Team 3 - Design Process

To accomplish a 3-dimensional pick-and-place operation, we started with a planar four-bar linkage, added an electromagnetic end-effector to grab the object, and then mounted the assembly on a rotating gear.  Since we had specified two stages at the same height, and a third stage at a different height, we also needed to have intermittent motion between the rotating base and four-bar linkage.

One common way to disengage and re-engage a geartrain is through a clutch.  A clutch can be controlled manually, or through a cam-follower mechanism, as shown in the below schematic.  A clutch system provides flexibility for where the stages can be placed but also requires several complex joints.

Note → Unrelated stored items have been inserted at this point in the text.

At the HSE06 level, Sc2BC2 (I4/mmm, tetragonal) (r2SCAN-optimized geometry) shows a product of bulk resistivity and electron mean free path for current along a, with constant mean free path of 21.0 ×10⁻¹⁶ Ω m², a ρ₀λ product along c (constant mean free path approximation) of 11.2 ×10⁻¹⁶ Ω m² and a resistivity-mean free path product ρλ in the constant-λ approximation (from the orientationally averaged conductivity) of 16.3 ×10⁻¹⁶ Ω m².

At the r2SCAN level, Ti2Rh (I4/mmm) (r2SCAN structure) shows a product of bulk resistivity and electron mean free path for current along a, with constant mean free path of 12.9 ×10⁻¹⁶ Ω m², a ρ₀λ product along c (constant mean free path approximation) of 22.1 ×10⁻¹⁶ Ω m² and a resistivity-mean free path product ρλ in the constant-λ approximation (from the orientationally averaged conductivity) of 15.0 ×10⁻¹⁶ Ω m².

According to LAK, Li3Pd (Fm-3m, cubic) (r2SCAN-optimized geometry) has a ρ₀λ figure of merit in the constant-mean-free-path approximation of 13.3 ×10⁻¹⁶ Ω m².

According to r2SCAN+SOC, shandite Ni3Pb2S2 (r2SCAN-optimized geometry) has a product of bulk resistivity and electron mean free path for current along a, with constant mean free path of 30.4 ×10⁻¹⁶ Ω m², a ρ₀λ product along c (constant mean free path approximation) of 41.3 ×10⁻¹⁶ Ω m² and a resistivity-mean free path product ρλ in the constant-λ approximation (from the orientationally averaged conductivity) of 33.3 ×10⁻¹⁶ Ω m².

According to r2SCAN, Be4B (P4/nmm) (r2SCAN structure) has a product of bulk resistivity and electron mean free path for current along a, with constant mean free path of 11.5 ×10⁻¹⁶ Ω m², a ρ₀λ product along c (constant mean free path approximation) of 26.1 ×10⁻¹⁶ Ω m² and a resistivity-mean free path product ρλ in the constant-λ approximation (from the orientationally averaged conductivity) of 14.1 ×10⁻¹⁶ Ω m².

According to TASK, Cu2Cd Laves phase (P63/mmc, hexagonal) (remark: not checked against measurements) has a product of bulk resistivity and electron mean free path for current along a, with constant mean free path of 8.92 ×10⁻¹⁶ Ω m², a ρ₀λ product along c (constant mean free path approximation) of 10.9 ×10⁻¹⁶ Ω m² and a direction-averaged ρ₀λ product (constant mean free path approximation) of 9.50 ×10⁻¹⁶ Ω m².

At the HSE06 level, CuS2 (Pnnm) (remark: not checked against measurements) shows a product of bulk resistivity and electron mean free path for current along a, with constant mean free path of 9.63 ×10⁻¹⁶ Ω m², a ρ₀λ product along b (constant mean free path approximation) of 14.9 ×10⁻¹⁶ Ω m², a ρ₀λ product along c (constant mean free path approximation) of 13.3 ×10⁻¹⁶ Ω m² and a direction-averaged ρ₀λ product (constant mean free path approximation) of 12.2 ×10⁻¹⁶ Ω m².

According to r2SCAN, Ni2In3 (P-3m1, trigonal) (r2SCAN-optimized geometry) has a product of bulk resistivity and electron mean free path for current along a, with constant mean free path of 12.9 ×10⁻¹⁶ Ω m², a ρ₀λ product along c (constant mean free path approximation) of 19.8 ×10⁻¹⁶ Ω m² and a resistivity-mean free path product ρλ in the constant-λ approximation (from the orientationally averaged conductivity) of 14.6 ×10⁻¹⁶ Ω m².

At the r2SCAN+SOC level, parkerite-type Pd3Bi2Se2 (r2SCAN-relaxed structure, c < b < a) shows a resistivity-mean free path product ρλ in the constant-λ approximation (from the orientationally averaged conductivity) of 29.6 ×10⁻¹⁶ Ω m².

According to HSE06, CaCu5-type LaCu5 (remark: not checked against measurements) has a product of bulk resistivity and electron mean free path for current along a, with constant mean free path of 14.2 ×10⁻¹⁶ Ω m², a ρ₀λ product along c (constant mean free path approximation) of 6.45 ×10⁻¹⁶ Ω m² and a direction-averaged ρ₀λ product (constant mean free path approximation) of 10.1 ×10⁻¹⁶ Ω m².

At the r2SCAN level, Mg3Hg (R32) (r2SCAN structure) shows a product of bulk resistivity and electron mean free path for current along a, with constant mean free path of 17.0 ×10⁻¹⁶ Ω m², a ρ₀λ product along c (constant mean free path approximation) of 18.7 ×10⁻¹⁶ Ω m² and a resistivity-mean free path product ρλ in the constant-λ approximation (from the orientationally averaged conductivity) of 17.5 ×10⁻¹⁶ Ω m².

At the r2SCAN level, NbRh3 (Pm-3m, cubic) (remark: not checked against measurements) shows a ρ₀λ figure of merit in the constant-mean-free-path approximation of 9.44 ×10⁻¹⁶ Ω m².

According to HSE06, CuAu I (remark: not checked against measurements; the lattice has imaginary phonons at 295 K in one or more functionals) has a product of bulk resistivity and electron mean free path for current along a, with constant mean free path of 7.78 ×10⁻¹⁶ Ω m², a ρ₀λ product along c (constant mean free path approximation) of 9.01 ×10⁻¹⁶ Ω m² and a direction-averaged ρ₀λ product (constant mean free path approximation) of 8.15 ×10⁻¹⁶ Ω m².

At the HSE06 level, Ta6S (P-1, triclinic) (relaxed using the r2SCAN functional, a the shortest axis and b the longest) shows a resistivity-mean free path product ρλ in the constant-λ approximation (from the orientationally averaged conductivity) of 35.8 ×10⁻¹⁶ Ω m².

At the r2SCAN+SOC level, Na2AuSn3 (P63/mmc) (r2SCAN structure) shows a product of bulk resistivity and electron mean free path for current along a, with constant mean free path of 83.3 ×10⁻¹⁶ Ω m², a ρ₀λ product along c (constant mean free path approximation) of 88.2 ×10⁻¹⁶ Ω m² and a resistivity-mean free path product ρλ in the constant-λ approximation (from the orientationally averaged conductivity) of 84.9 ×10⁻¹⁶ Ω m².

According to LAK, CoPdP (P4/nmm, tetragonal) (r2SCAN-optimized geometry) has a product of bulk resistivity and electron mean free path for current along a, with constant mean free path of 32.4 ×10⁻¹⁶ Ω m², a ρ₀λ product along c (constant mean free path approximation) of 32.6 ×10⁻¹⁶ Ω m² and a resistivity-mean free path product ρλ in the constant-λ approximation (from the orientationally averaged conductivity) of 32.5 ×10⁻¹⁶ Ω m².

According to LAK, Na2CdPb (F-43m, cubic) (r2SCAN-optimized geometry) has a ρ₀λ figure of merit in the constant-mean-free-path approximation of 65.7 ×10⁻¹⁶ Ω m².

We needed something with fewer interfaces and decided on an inverted spherical Geneva mechanism.  A Geneva mechanism provides intermittent motion while only requiring two components and one interface.  The added benefit of a spherical Geneva mechanism is that it can also transmit motion at a right angle, thereby replacing the bevel gears. All of the components that are shown in the red-dashed box in the previous schematic are replaced with two components: a crank and a sphere, as shown below.

Geneva mechanisms are not as flexible as a clutch, but we used their restrictions to guide the placement of the stages.  Our spherical Geneva mechanism is also technically inverted because the "crank" is motionless while the "sphere" rotates around it.  The sphere constantly rotates with the main gear in the horizontal plane, but for half of this horizontal rotation, the crank is engaged and drives vertical rotation in the sphere.  A pulley system transfers torque to the pick-and-place mechanism.

We sized the mechanism to fit nicely on a desktop and show how everything works clearly.  We knew we needed a large gear ratio between the motor and main gear to make it run slow and smooth and we also knew we needed the pick-and-place mechanism to be small and light since a full cycle was powered by one 90-degree turn of the Geneva sphere.  Press-fits were not enough to prevent some of the shafts from slipping, so we tried to add hubs later, but the slip is still an issue for either high-speed or high-torque scenarios.

Before diving into the CAD, we also created some schematics showing the different stages of operation.

Modeling Components

Most of the components didn't take very long to model, but we usually had to make multiple revisions.  A good example was the pulley wheels, which needed to mesh with the grooves in the timing belt because any slip would cause the four-bar motion to be out of phase.  Knowing that it would take a few iterations, we tested some very narrow spokes to decrease printing time, and they proved very strong - we probably could have also used 3 spokes instead of 5.

The geneva mechanism was rather large because we wanted to use a track roller at the interface, and the smallest size we could find was 1/2", but the size worked well for demonstration purposes.

An example of our joint interface for the four-bar mechanism is shown below. When two links make a pin joint, we use a collar in between the surfaces to avoid sliding friction. In this case, we use bearings on both links as we want them to rotate freely on the shaft. Our joints had to be low friction for a smooth mechanism. For all the revolute joints, we used press-fit ball bearings.